Realism in 3d computer Animation has a huge impact on whether an animation production is a success or a failure. With the advance in technology, has come the expectation of the audience to have an experience where the animation is more alive. This can be achieved by producing character whose movements mimic those of real people. Technology has brought into play various software packages and devices for movement tracking that allow characters is film are video games to come to life before the audiences eyes.
The first way to create realism in 3d computer animation is to produce characters that can mimic actual facial movements. Let’s face it, when we communicate or look at one another we focus on facial features and their movements. Everything from the blink of the eye to the flaring of the nostrils creates life like movements in characters. Another facial movement that creates realism is speech movements. The characters mouth should form specific shapes with each syllable spoken. If careful attention was not placed on speech patterns and movements, the outcome would appear like some old martial arts film with English language dobbed over the original language.
The second way to create realism in 3d computer animation is to create realistic characters and objects. The more realistic a car appears in an animated film, the more the audience can put themselves into that car. Feature software has also brought a variety of palettes with varying colors and textures that simulate real life people and objects. For the car I mentioned earlier, which creates a more real experience for the viewer? Would you feel like the car is real if you were to get into the care with brown colored seats or brown leather seats that show the grain of the leather when the lighting is focused correctly off them? Lighting and shadows can also create realism. Caution should be used however as over use of any of the above items can really kill the effect you’re trying to achieve.

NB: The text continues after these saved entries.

First-principles data

Within DFT-LDA, ordered Zn₀.₂₅Cd₀.₇₅Se (No. 121) (-2.4% uniaxial deformation along [110]) is found to have a theoretical smallest direct gap of 0.479 eV.
In the lab, unstrained CdSe (P63mc) shows a band gap of 1.74 eV (300 K). wurtzite cadmium selenide (ε_biax = +1.5% in the (0001) plane, all other strains zero) was studied in DFT (PBE), where its theoretical smallest direct gap equals 0.485 eV.
Within DFT (PBEsol), SnHfSrPbO₆ (No. 47) (at 12 gigapascals) is found to have a theoretical smallest direct gap of 3.551 eV.
In experiments on unstrained SrSe (NaCl structure, Fm-3m), the smallest direct gap is 4.47 eV (2 K, at X). strontium selenide (No. 225) (+2.4% shear deformation between [001] and [110]) was studied in DFT-LDA, where its theoretical smallest direct gap equals 2.429 eV.
As measured, unstrained TiO2 (anatase, I41/amd) has a smallest direct gap of 3.5 eV. Within GW (G₀W₀@PBE), TiO2 (Fm-3m) (on the lattice of HfO2) is found to have a theoretical smallest direct gap of 2.343 eV.
As measured, unstrained SiO2 (P42/mnm) has an optical gap of 8.75 eV (single crystal, 290 K, optical absorption threshold). silicon dioxide (No. 180) (ε_biax = -3% in the (0001) plane, all other strains zero) was studied in GLLB-SC, where its theoretical smallest direct gap equals 9.988 eV.
Within WC, Pb₃CdTe₄ (lead cadmium telluride) (No. 166) is found to have a theoretical smallest direct gap of 0.659 eV.
Cd2SSe (Pmn21) was studied in revPBE, where its theoretical smallest direct gap equals 0.842 eV.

compound & symmetry & theory & volume [Å³ per atom] \\
\hline
Tl2HSI & P4mm & PET-OMat-S (machine-learned potential) & 31.9 \\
Simulation summary

MgNZr2 in R-3m, rhombohedral by r2SCAN => energy of the cheapest swap of two unlike atoms 1.60 eV
O2P6Sr11 in C2, monoclinic, (11-1) surface plane by r2SCAN (remark: may be polar) => surface energy 0.6 J/m2
CNb3Si3W2 in P6_3/mcm, hexagonal, (10-10) surface plane by r2SCAN => surface energy 2.3 J/m2
C6Hg2Ta7 in P-3m1, trigonal, spin polarisation off by r2SCAN => density 14.86 g/cm³, cohesive energy 7.37 eV/atom, states at Fermi level 0.383 per eV per atom
Bi11InPd6 in Cm, monoclinic, (100) surface plane by RPBE => adsorption energy of H by RPBE 0.52 eV, adsorption energy of CO by RPBE -0.26 eV, adsorption energy of H less that of CO by RPBE 0.78 eV
TaRu3 in Pm-3m by r2SCAN, from the Fermi surface => mean plasma frequency 7.90 eV
Ni3Si (trinickel silicide) in I-4, tetragonal by r2SCAN => volume 11 Å³/atom
Ba3O7Si2 in P2_1/c, monoclinic by r2SCAN => density 4.56 g/cm³, energy above competing phases 26 meV/atom, cohesive energy 6.17 eV/atom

Simulation summary

[mBEEF] KMgTlF4 (I4mm): V/N = 16 Å3/atom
DFT results

GGA-PBEsol run on V4Au2CN in P-3m1 finished: compression modulus = 220 GPa
r²SCAN run on Ba6HfO8 in Fm-3m finished: formation energy = -3.00 eV/atom
SevenNet-0 (machine-learned potential) run on InGa2AlAs4 in Pmm2, +1.6% biaxial strain in the (100) plane finished: wavenumber of the lowest-lying optical phonon at the Brillouin zone centre (negative if imaginary) = 52.11 1/cm
HSE run on In4GaP2Sb3 in R3m, +2% biaxial strain in the (0001) plane, other dimensions held finished: theoretical VBM–CBM gap = 0.00 eV
PET-OMat-S+D3(BJ) (machine-learned potential) run on HgPbSe2 in Cm, at 4 GPa finished: volume = 25.9 A^3/atom
GGA-PBEsol run on HfNb2Ti3N6 in P312 finished: formation energy = -1.43 eV/atom
r²SCAN run on BaTiP₂S₈ in P3̄, +4.5% biaxial strain parallel to (0001) finished: strain energy = 22.00 meV atom⁻¹, mean in-plane normal stress in the tension-positive convention = 3.235 GPa
PET-MAD-S 1.6 (machine-learned potential) run on InGaAlN₃ in Cmc2₁ finished: formation energy = -0.78 eV/atom
r2SCAN0 run on CaSnTe₂ in P4/mmm finished: theoretical VBM–CBM gap = 1.28 eV
r2SCAN+D4 run on ordered Al₀.₅In₀.₅O in I4mm, [110] axis strained uniaxially by -1% finished: static dielectric constant ε_0 = 9.1
GGA-PBEsol run on ordered In₀.₁₂₅Ga₀.₅Al₀.₃₇₅Sb in R3m finished: volume = 29.5 A^3/atom
GGA-PBEsol run on strontium aluminum tantalate in C2/m finished: ⟨d⟩ from the Al site to its 6 NNs = 1.910 Å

Calculated properties

According to r²SCAN+rVV10, orthorhombic Ba₂CuTeS₅ in Cmc2₁ has a DOS effective mass m_d* of the conduction band of 2.0 mₑ, an effective conduction band density of states (300 K) of 7e+19 cm^-3, an energy of the next same-spin conduction band above the lowest conduction band of 0.13 eV, a hole eff. mass of 0.85 mₑ, a hole DOS mass m_dh of 2.2 mₑ and a VB effective density of states at room temperature of 8.1e+19 cm^-3.
At the DFT-r2SCAN level, monoclinic EuGa in C2/m shows a bulk modulus B_0 of 38 GPa.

Simulation summary

- gaseous ZnH(tBu), name: (tert-butyl)hydridozinc: r2SCAN-D4//ωB97X-D3(BJ) (remark: not checked against measurements; the ion is at best metastable) adiabatic electron affinity -0.17 eV, vertical detachment energy of the anion 0.48 eV
- the reaction HCN* → CN* + H* on Si-terminated C54-TiSi2(111): rev-vdW-DF2 (remark: not checked against measurements; the surface itself rearranges) surface reaction energy ΔE, each adsorbate in its own cell 0.56 eV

Simulation summary

Formula	Space group	Case	Functional	Remark	Formation energy [eV]
ScPtNiSn	No. 216	neutral antisite Sn on the Pt sublattice, relative to the pure elements, supercell of 32 atoms	r2SCAN	-	2.76
BaCa$_3$Pd	No. 221	neutral antisite Ca on the Ba sublattice, relative to the pure elements, supercell of 35 atoms	PBEsol	-	-0.01
ordered Sr$_{0.5}$Ca$_{0.5}$TiO$_3$	No. 121	neutral antisite Sr on the Ca sublattice, relative to the pure elements, supercell of 40 atoms	MACE-MPA-0 (machine-learned potential)	-	-0.08
BiNbO4	I41/a	neutral Nb-on-Bi antisite, 24-atom cell, from the pure elements	r²SCAN+D3(BJ)	-	-1.24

Above all, what really makes this all come together is believability. In order to make anything believable, you need to be able to take a step back and observe a character or object in real life. Then simply recreate whatever aspects of it you need. Believability becomes realism simply because as humans we live in reality. We tell stories based on our reality inclusive of the elements that surround us. The primary protagonist of a story is human or human-like and we relate to the character because of the human element. From there we surround the character with the elements that make sense and hence we believe in the realism of that story.